The One Question I Want To Ask A Lot In 2022
I can be a super planner. Planning makes me feel safe. It gives me comfort to know that I’m on track. However, the question arises:
Who framed this for you?
I realized that I’d been on a track. I don’t even know whose track it was. Likely the track composed of an amalgamation of every “should” I ever heard, coming from family, friends, television, media, teachers, and whoever.
This “should” dominated my actions (and still does, at times), including my planning and review processes. I can be a hyperplanner — the more I get worried, the more planning and rigidity ratchet up. But, that’s not how life works. The rain doesn’t care whether you have an umbrella, parka, bikini, or tuxedo. The rain comes when it does. Clouds don’t give a damn about your plans.
My planning tendencies involved fighting reality rather than working with it. I made adjustments over the years, but they still involved intense planning. One year, I learned about Parkinson’s Law, which states that a task will morph to fill whatever time is allotted to complete it. This helped me realize why resolutions are often not followed. I’d schedule them as one-off events, giving myself a one-year timeline to complete them, and would either forget about them or procrastinate.
I think this is why most resolutions fail. We arbitrarily lump them into one-year segments. To combat this, one year, I decided to focus on creating specific habits. This resulted in a set of daily practices, like journaling and affirmations.
But, I forgot the value of one-off events, like a planned vacation in June. Such events serve as anchors and can keep us hopeful and grounded during tough times.
I also realized I’d been suffering from what John Vervaeke calls “modal confusion.” Modal confusion happens when we mix up modes incorrectly. The most common and simple one I suffer from is conflating the ‘having’ mode with the ‘being’ mode.
This confusion gives me the idea that if I only ‘have’ enough, then I will ‘be’ enough. ‘Having’ refers to both objects and experiences. But, the question traps me. We can never ‘be’ enough by ‘having’. The ‘having’ mode and the ‘being’ mode are distinct.
When that hit me, I realized that no matter how much I packed my calendar, it wouldn’t be enough. Because being enough has nothing to do with what’s in my calendar.
But, this didn’t solve my issue. It taught me what to avoid. And whenever we a-void something, a void pops up. Something must fill the void.
And for me, if I don’t consciously choose something to fill the void, it will fill itself with old, subconscious programming.
The Antidote
Luckily I stumbled upon a simple, elegant solution. All I need to do is ask myself one question, and ask it often:
“What do I want?”
I can ask this when I’m making small decisions, like what to pick off a restaurant menu. I can ask it while arguing with Expedia about fraudulent charges or in larger situations like wondering where to live.
So simple!
My intention is to use this question to be the person I want to be. And in 2022, I want to be a man at peace with himself.
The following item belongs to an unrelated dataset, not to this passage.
Computed values

According to DFT-r2SCAN, the (111) surface of Sc₂CrH₆ in Fm3̄m (7.5 Å thick film) has an electron affinity of 2.10 eV.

The best way I know to do that is to shine the light of my attention inward.
After asking this question, I use a few more that help me a ton:
- What steps have I taken to get what I want?
- Am I happy with the outcome? If yes, woohoo, cue the gratitude!
- If not, would I like to make an adjustment?
Then, rinse and repeat as much as needed.
Value judgments do not bring me increased peace in this setting. For example, asking, “Did you do a good job?” feels like an innocuous question that old me would’ve asked often.
But, it’s a complete non-sequitur. First, “good job” is generally unmeasurable. Doing a “good job” could mean that I got the outcome I wanted, in which case asking, “Am I happy with the outcome?” is still the better question. If I did a good job, and still didn’t get the outcome I wanted, an adjustment is needed anyways. If I tell myself that I did a “bad job”, shame quickly drops by for an unwanted visit.
For me, adding value judgments to my own behavior is like saying, “Hey Shame! Come on down! We’ve got front row seats on the judge train for you, toot toot!” These judgements often result in not only feeling bad about myself but also in not getting what I want, a real double whammy.
NOTE OF CAUTION: As I began this practice of questioning, I worried. If I remove value judgements, won’t I devolve into a sociopathic nihilist? No! Because (duh!) I still have a set of values constantly running in the background as I ask myself, “What do I want?” So fear not, being selfish in this way won’t turn you into the devil.
Further, this set of questions increases my freedom tremendously.
I wasted gobs of time and energy critiquing the quality of my effort. Most of this critiquing is completely useless. It’s only useful if it results in me making a helpful adjustment next time. So, I completely skip it and simply ask if I’d like to make an adjustment. Using a binary instead of a spectrum is better here. If my effort yields the outcome I want, great. If not, try something else.
All this new energy can be spent brainstorming ways to get what I want, and that’s how I intend to spend my 2022.
What’s your primary intention this year?